“If you close your eyes and pretend there’s no mountains or sea, it’s a tragedy.”
–Lauro Cavalcanti, Paço Imperial museum director and architect, in O Globo Jan. 29, 2011
O Globo‘s culture section, the Segundo Caderno, ran a cover story today (not online) in which Rio’s top architects conclude that nothing of architectural interest has happened in Rio de Janeiro since at least the 1950s. This might be about to change.
“In the hypothetical situation of a foreign friend visiting Rio, what representative architecture would you recommend?” asks the piece, going on to name the Palácio Gustavo Capanema, the Museum of Modern Art, the Edifício Biarritz, Cinelândia and Praça XV. All were built before 1960.
The architects interviewed make the following points:
- There’s no discussion in Rio about what is beautiful
- In the 1980s and 90s Brazil lost touch with what was going on in architecture worldwide
- Rio has given priority to the mechanical, to machines, and needs to focus more on human thought
- City hall has an important role to play
- Architects must organize, and university architecture departments should help people to rethink the city
Rio entered a long period of decline when the Brazilian capital moved to Brasília in 1960. It’s no coincidence that beauty was sidelined in the 80s and 90s, when the city became so dangerous to move around in that tourism fell off and cariocas retreated more and more to their own neighborhoods and homes. Fearing kidnapping, stray bullets, and robberies, schools even did away with student field trips. This has begun to change now, as the state government takes back territory from drug traffickers, setting up police pacification units, or UPPs. Crime has fallen significantly. This past week governor Sérgio Cabral announced that the next UPP, Rio’s 14th, will go to the Morro São Carlos favela, in the north zone. The civil police and the military police elite squad, BOPE, are already occupying the area.

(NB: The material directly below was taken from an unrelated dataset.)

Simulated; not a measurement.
{"formula": "Ba11Sb10", "space_group": "Immm", "property": "Mössbauer parameters", "of": {"nucleus": "121Sb"}, "method": {"name": "r²SCAN+rVV10", "program": "dft", "known_error": "In our tests its isomer shifts missed 16 measured ones by 0.5 mm/s on average, and its quadrupole couplings missed 83 measured ones of various elements, three of them Sb's, by 10% in the median."}, "notes": ["The parameters are for atoms at rest. Velocities are for the γ ray of 37.13 keV. The coupling is eQVzz, for the ground level's tabulated quadrupole moment Q of −543 mb (Stone, IAEA, INDC(NDS)-0833, 2021). A site's number counts its element's sites in the structure's order.", "The isomer shift is against InSb, from the density at the nucleus by a straight line that is fitted to the measured shifts of 16 sites. In our tests that line put InSb itself at +0.47 mm/s, and not at zero. How well it ranks similar crystals hasn't been tested.", "Spin–orbit coupling is left out, which can move the gradients at and beside Sb. In our tests it moved some heavy elements' by next to nothing, and Bi's in Bi₂Se₃ by over half.", "Where the asymmetry is near 1, the signs and Vzz's axis say little."], "caution": "The crystal's structure or ground state is in some doubt; see the notes after the results.", "values": {"sites": {"Sb1": {"isomer_shift_mm_per_s": 0.43, "quadrupole_coupling_mm_per_s": -18.99, "Vzz_1e21_V_per_m2": 43.3, "asymmetry": 0.35, "Vzz_axis": "along a (towards a neighbouring Sb)"}, "Sb2": {"isomer_shift_mm_per_s": 1.05, "quadrupole_coupling_mm_per_s": 3.53, "Vzz_1e21_V_per_m2": -8.06, "asymmetry": 0.94, "Vzz_axis": "along b"}, "Sb3": {"isomer_shift_mm_per_s": 0.95, "quadrupole_coupling_mm_per_s": -2.8, "Vzz_1e21_V_per_m2": 6.39, "asymmetry": 0.61, "Vzz_axis": "along c"}, "Sb4": {"isomer_shift_mm_per_s": 1.23, "quadrupole_coupling_mm_per_s": -3.2, "Vzz_1e21_V_per_m2": 7.29, "asymmetry": 0.31, "Vzz_axis": "along c"}, "Sb5": {"isomer_shift_mm_per_s": -0.34, "quadrupole_coupling_mm_per_s": 12.9, "Vzz_1e21_V_per_m2": -29.4, "asymmetry": 0.89, "Vzz_axis": "along c"}, "Sb6": {"isomer_shift_mm_per_s": 0.25, "quadrupole_coupling_mm_per_s": -15.56, "Vzz_1e21_V_per_m2": 35.5, "asymmetry": 0.59, "Vzz_axis": "towards a neighbouring Sb"}}, "mean_isomer_shift_mm_per_s": 0.4}, "structure": {"cell": {"a": 12.705, "b": 13.221, "c": 19.621}, "sites": [["Ba", "4i", 0, 0, 0.3513], ["Ba", "8l", 0, 0.2523, 0.1863], ["Ba", "8l", 0, 0.3225, 0.3892], ["Ba", "8m", 0.2499, 0, 0.196], ["Ba", "8m", 0.3269, 0, 0.4009], ["Ba", "8n", 0.1745, 0.1642, 0], ["Sb", "4e", 0.3861, 0, 0], ["Sb", "4g", 0, 0.348, 0], ["Sb", "4i", 0, 0, 0.1142], ["Sb", "4j", 0.5, 0, 0.2557], ["Sb", "8n", 0.3908, 0.3696, 0], ["Sb", "16o", 0.2142, 0.2111, 0.3152]], "relaxed_in": "r²SCAN+rVV10", "starting_structure": "a measured one from the Crystallography Open Database"}, "ground_state": {"method": "r²SCAN+rVV10", "program": "dft", "energy_above_hull_meV_per_atom": 0, "magnetic_order": "none"}, "notes_on_the_results": {"notes": ["By Löwdin's projections, Sb1's valence shell holds 1.54 s and 3.74 p electrons, of which the p orbital along the axis of Vzz holds 0.93 electrons, and the two across it 1.40 each on average; Sb5's valence shell holds 1.61 s and 3.55 p electrons, of which the p orbital along the axis of Vzz holds 1.39 electrons, and the two across it 1.08 each on average; Sb6's valence shell holds 1.58 s and 3.73 p electrons, of which the p orbital along the axis of Vzz holds 0.97 electrons, and the two across it 1.38 each on average. These counts move charge from anions to cations, so they compare only between sites with like neighbours, and to about 0.03 electron. In our tests such counts followed large changes of a gradient, but not always those of about 10%. In a few test crystals an s electron was worth about −19 mm/s of shift, and a p electron +1.", "The remaining notes are on the crystal's structure and ground state.", "The ground state's bands, in r²SCAN+rVV10, touch or overlap only slightly, and that functional can close a real gap."]}, "run_times": {"this_property": ["r²SCAN+rVV10 single point with electric field gradients (42 atoms, 3×3×3 k-mesh): 44 s on 16 vCPUs (AMD EPYC).", "r²SCAN+rVV10 single point (42 atoms, 3×3×3 k-mesh): 82 s on 16 vCPUs (AMD EPYC).", "Together these used 34 vCPU-minutes."]}}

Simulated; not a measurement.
{"formula": "MnIn2Se2S2", "space_group": "C2", "property": "infrared spectrum", "method": {"name": "r²SCAN+rVV10, from the harmonic vibrations at Γ and the Born charges, with those charges from Berry phases, and with the electronic permittivity in PBEsol+U (U = 3.9 eV on Mn)", "program": "dft", "known_error": "In our tests of r²SCAN on 200 measured infrared and Raman lines of 41 crystals, half of the frequencies were within 1.6% and nine in ten within 7%, soft ones worst, but no intensity was compared with a measurement; none of those tests was on a magnet."}, "notes": ["By symmetry, the optical modes are 8A + 10B, seen in both Raman and infrared spectra.", "Only a few kinds of bond are examined in naming a mode's motion, so it may also stretch others.", "The magnetic order has less symmetry than the atoms, and the modes are averaged over its domains, so any splitting that it causes is left out.", "The lines are at their harmonic, transverse frequencies. Stability away from Γ wasn't calculated. Intensities are areas, averaged over directions and for a mole of the formula as it's written. A relative one has the largest as 100. Brackets give the direction of the field that is absorbed. Only the main shares of the kinetic energy are given.", "The remaining notes are on the crystal's structure and ground state.", "Without a U, the gap in r²SCAN+rVV10 of a compound with moments on an open d shell can be several times too narrow.", "r²SCAN+rVV10 can choose the wrong magnetic order, or give one to a crystal that really has none."], "caution": "Some of these results are doubtful; see the notes after them.", "structure": {"cell": {"a": 7.992, "b": 11.298, "c": 5.648, "beta": 134.29}, "sites": [["Mn", "2a", 0, 0, 0], ["In", "2a", 0, 0.5073, 0], ["In", "2b", 0, 0.2605, 0.5], ["Se", "4c", 0.2313, 0.6422, 0.5153], ["S", "4c", 0.2381, 0.8789, 0.9806]], "relaxed_in": "r²SCAN+rVV10", "starting_structure": "a calculated one from the Open Quantum Materials Database"}, "values": {"infrared_active_lines": 18, "strongest_line_cm-1": 295, "its_intensity_km_per_mol": 422, "total_intensity_km_per_mol": 1668, "highest_polar_longitudinal_frequency_cm-1": 328, "lines": [{"frequency_cm-1": 68, "symmetry": "B (⊥ b)", "relative_intensity": 0, "raman_active": true, "kinetic_energy": "In 38%, Se 36%, Mn 16%"}, {"frequency_cm-1": 76, "symmetry": "B (⊥ b)", "relative_intensity": 0, "raman_active": true, "kinetic_energy": "In 65%, S 17%"}, {"frequency_cm-1": 81, "symmetry": "A (∥ b)", "relative_intensity": 3, "raman_active": true, "kinetic_energy": "In 33%, Se 30%, Mn 30%"}, {"frequency_cm-1": 82, "symmetry": "B (⊥ b)", "relative_intensity": 0, "raman_active": true, "kinetic_energy": "Se 44%, In 42%"}, {"frequency_cm-1": 103, "symmetry": "A (∥ b)", "relative_intensity": 10, "raman_active": true, "kinetic_energy": "In 55%, Se 39%"}, {"frequency_cm-1": 104, "symmetry": "B (⊥ b)", "relative_intensity": 4, "raman_active": true, "kinetic_energy": "S 39%, Mn 34%, In 26%"}, {"frequency_cm-1": 163, "symmetry": "A (∥ b)", "relative_intensity": 4, "raman_active": true, "kinetic_energy": "Se 41%, S 40%"}, {"frequency_cm-1": 196, "symmetry": "A (∥ b)", "relative_intensity": 0, "raman_active": true, "kinetic_energy": "Se 75%"}, {"frequency_cm-1": 199, "symmetry": "B (⊥ b)", "relative_intensity": 18, "raman_active": true, "kinetic_energy": "Mn 61%, Se 28%"}, {"frequency_cm-1": 205, "symmetry": "B (⊥ b)", "relative_intensity": 55, "raman_active": true, "kinetic_energy": "Se 56%, In 41%"}, {"frequency_cm-1": 205, "symmetry": "A (∥ b)", "relative_intensity": 29, "raman_active": true, "kinetic_energy": "Se 77%, In 16%"}, {"frequency_cm-1": 217, "symmetry": "B (⊥ b)", "relative_intensity": 36, "raman_active": true, "kinetic_energy": "Se 56%, In 42%"}, {"frequency_cm-1": 238, "symmetry": "A (∥ b)", "relative_intensity": 14, "raman_active": true, "kinetic_energy": "S 46%, Mn 29%, In 20%"}, {"frequency_cm-1": 244, "symmetry": "B (⊥ b)", "relative_intensity": 5, "raman_active": true, "kinetic_energy": "S 47%, Mn 28%, In 23%"}, {"frequency_cm-1": 295, "symmetry": "B (⊥ b)", "relative_intensity": 100, "raman_active": true, "kinetic_energy": "S 74%, Mn 16%", "motion": "stretches Mn–S and In–S"}, {"frequency_cm-1": 297, "symmetry": "A (∥ b)", "relative_intensity": 68, "raman_active": true, "kinetic_energy": "S 89%", "motion": "stretches In–S"}, {"frequency_cm-1": 302, "symmetry": "B (⊥ b)", "relative_intensity": 40, "raman_active": true, "kinetic_energy": "S 84%", "motion": "stretches In–S"}, {"frequency_cm-1": 311, "symmetry": "A (∥ b)", "relative_intensity": 8, "raman_active": true, "kinetic_energy": "S 89%", "motion": "stretches In–S"}]}, "ground_state": {"method": "r²SCAN+rVV10", "program": "dft", "energy_above_hull_meV_per_atom": 37, "magnetic_order": "antiferromagnetic"}, "notes_on_the_results": {"notes": ["Those differ slightly, which adds to the error of any difference between the runs, and can by itself fail a check.", "HSE06 gave no electronic permittivity. The response to a field didn't converge with the k-points of our usual mesh, and no finer one was run. So PBEsol stood in for HSE06, with a U of 3.9 eV on Mn. In our tests PBEsol+U's value was 8 to 34% above HSE06's in seven magnets, and 81% in one with a narrow gap, so it doesn't compare well with another crystal's in HSE06.", "The Born charges, as means over directions and each element's atoms, are 1.86 for Mn, 2.82 for In, −1.72 for Se and −2.03 for S. A line's dipole needn't follow from the mean Born charges, since their principal values run from −2.21 to −0.89 for Se and from −2.54 to −1.20 for S."]}, "run_times": {"this_property": ["r²SCAN+rVV10 finite-difference Γ-point phonons with their ground state (14 atoms, 60 k-points, spin-polarised): 11 min on 16 vCPUs (AMD EPYC).", "r²SCAN+rVV10 single point with Berry-phase polarisation, 43 runs (14 atoms, 75 k-points, spin-polarised): 17 to 34 s each on 16 vCPUs (AMD EPYC), summing to 19 min.", "HSE06 single point (14 atoms, 12 k-points, spin-polarised): 32 s on 16 vCPUs (AMD EPYC).", "HSE06 DFPT permittivity and Born charges with their ground state (14 atoms, 12 k-points, spin-polarised): 24 min on 32 vCPUs (AMD EPYC).", "PBEsol+U single point (14 atoms, 32 k-points, spin-polarised): 25 s on 4 vCPUs (AMD EPYC).", "PBEsol+U single point (14 atoms, 120 k-points, spin-polarised): 23 s on 16 vCPUs (AMD EPYC).", "PBEsol+U single point with band energies, 2 runs (14 atoms, 120 k-points, spin-polarised): 23 s (bands at 15 k-points) and 40 s (bands at 110 k-points) on 16 vCPUs (AMD EPYC).", "PBEsol+U DFPT permittivity and Born charges with their ground state (14 atoms, 12 k-points, spin-polarised): 91 s on 16 vCPUs (AMD EPYC).", "PBEsol+U DFPT permittivity and Born charges with their ground state (14 atoms, 72 k-points, further k-points of its own for the field's response, spin-polarised): 3.0 min on 16 vCPUs (AMD EPYC).", "Together these used 23 vCPU-hours."]}}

The city has great architectural and urban potential, according to the president of the Rio chapter of the Brazilian Architects’ Institute (IAB), Sérgio Magalhães. He says this is because Rio draws on a multiplicity of spaces, encouraging differences that bump up against each other, enriching culture. In conjunction with city hall, last year the IAB organized a groundbreaking contest to select 40 projects to help integrate Rio’s favelas with the rest of the city, the Morar Carioca (Carioca way of life) program. On Jan. 28 a ceremony was held to formally recognize the 40 projects, which begin work in March and will focus on bringing 216 of Rio’s 1000-plus favelas up to standard code, in areas close to Olympic installations and activities. According to O Globo, this second phase of Morar Carioca will benefit 312,000 people.
“[Morar Carioca is] Brazil’s first contribution to world contemporary architecture, ” Magalhães told O Globo. Here are the selected projects.
Another IAB-organized contest is now underway for the Porto Olímpico (Olympic port) program, which will select the best architectural and city planning project for the Olympic installations and vicinity, in Rio’s port area. These include the press and referees’ villages, a hotel and a convention center.